How the Housing Bubble Threatens Depression

I don't think we're headed to depression, but that's the word used by Steven Gjerstad and Vernon Smith in a Wall Street Journal article that is well worth reading.  I wrote about how we got into the mortgage mess in a five-part series:

Part 1 asks why the mortgage mess happened, and why did it happen when it did.

Part 2 explains the role of the Great Moderation and the mild housing cycle in the 2001 recession.

Part 3 explains the role played by securitization of mortgages.

Part 4 explains how the 2001 recession set up the trigger for the current crisis.

Part 5 looks at the future and provide some suggestions for policy.
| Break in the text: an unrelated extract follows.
DFT results

| crystal | space group | method | quadrupole coupling size (Ni) [MHz] | highest NQR line (Ni) [MHz] | field gradient Vzz (As) [×10²¹ V/m²] | field gradient's asymmetry (As) | quadrupole coupling size (As) [MHz] | highest NQR line (As) [MHz] |
|---|---|---|---|---|---|---|---|---|
| CrNiAs | Pnma | r²SCAN | 2.98 | 1.57 | 2.16 | 0.51 | 16.2 | 8.45 |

The Gjerstad-Vernon article is generally consistent with my analysis, but adds some interesting points:

  • Laboratory simulations of fairly simple, transparent markets generate bubbles.  (Smith won the Nobel Prize in economics for this research.)
  • A change in how the Consumer Price Index is calculated, away from using home prices to using rental equivalence, helped mask the inflation rate, in turn confusing the Fed.  (I reached the conclusion that Greenspan erred in this blog post, but without the sharp insight that the change in CPI methods was involved.)
  • Gjerstad & Smith compare the 2001 stock market drop with the housing price decline and ask, "How can one crash that wipes out $10 trillion in assets cause no damage
    to the financial system and another that causes $3 trillion in losses
    devastate the financial system?"  Good question.  Their answer: leverage.  The stocks that dropped in the tech crash were mostly unleveraged, whereas tremendous debt loads support housing investment.

What does this all mean for the outlook?  It doesn't tell us much about the course of 2009, but it does tell us what to expect over the longer run:  more bubbles.